Cuda Initialization error RTX 600 Blackwell Server Edition

Hello, I’ve been having trouble stress testing my RTX 6000s for the past week. I have tried cuda version 12.8,12.9, and 13.0 with no luck. I keep getting the error, No Cuda devices found. I have also tried different stress tests including pytorch, gpu-burn, dcgmi diag, and the phoronix test suite all without any luck. These were tried using ubuntu 24.04, as well as a lightweight version of linux. I have included a screenshot below of what my error message looks like. I have Nvidia open drivers installed as nvidia-smi and nvcc both work.

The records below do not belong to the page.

Estimates, from a fitted model

# ML-estimated thermal conductivity [W/(cm K)]; ML-estimated bulk modulus [GPa]; ML-estimated melting point [K]; ML-estimated formation enthalpy [eV/at.]
Sc1.45Yb0.55Si2O7: 0.052 163 2118 -3.52
Y2Se5O13: 0.0170 35.4 910 -1.74
aluminum monotelluride: 0.079 27.9 1198 -0.52
Ba5Co2Ge3S13: 0.0103 42.3 1443 -1.41
Lu3Bi5O12: 0.0158 76 1527 -2.23
Tl3VGa6Se13: 0.0055 29.0 1004 -0.66
Y3Co5O12: 0.077 190 2038 -2.36
RbCo(CrO4)2: 0.0227 32.0 1046 -1.73
AlSBr: 0.0254 13.7 849 -1.39
BeSiAs2: 0.63 87 1697 -0.29
CuMn1.1Ge0.9S4: 0.0145 62 1066 -0.65
Zn0.8Be0.2Se: 0.050 71 1637 -0.88
Al67Cu10.88W22.12: 0.193 142 1652 -0.21
magnesium germanium arsenide: 0.084 63 1056 -0.34
SrMgO2: 0.057 112 2241 -3.03
K3S3Si2O13: 0.0216 45.5 981 -2.21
Properties predicted by machine learning for possibly hypothetical materials (not calculations):

crystal  symmetry  theory  reflectance dip wavelength [nm]
NiSe6Cu  P3m1  ML-r2SCAN  568
YSc2Rh  Immm  ML-r2SCAN  424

Output of a DFT surrogate for real and hypothetical materials (not simulated directly):

When LiYb2Cl5 (space group C2/c, no. 15) is calculated with ML-r2SCAN meta-GGA, the vibrational free energy (50 K) is 27 meV/atom. We ran ML-r2SCAN meta-GGA on Rb2TaHgS4 (space group Pc, no. 7) and found that its vibrational free energy (50 K) is 26 meV/atom.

Any help would be greatly appreciated

Hello,

we had exactly the same problem on a different configuration, but with CUDA (12.9/13/13.1), RTX6000 BSE, driver 680.105

OS: Rocky 9.7

Nvidia smi worked but not CUDA.

Finally, what worked:

We disabled the HMM option in nvidia_uvm.

cat >/etc/modprobe.d/nvidia-uvm.conf <<‘EOF’

options nvidia_uvm uvm_disable_hmm=1

EOF

modprobe -r nvidia_uvm

modprobe nvidia_uvm

There you go. I hope this helps you or anyone else who comes across this.

It took us a long time to figure it out…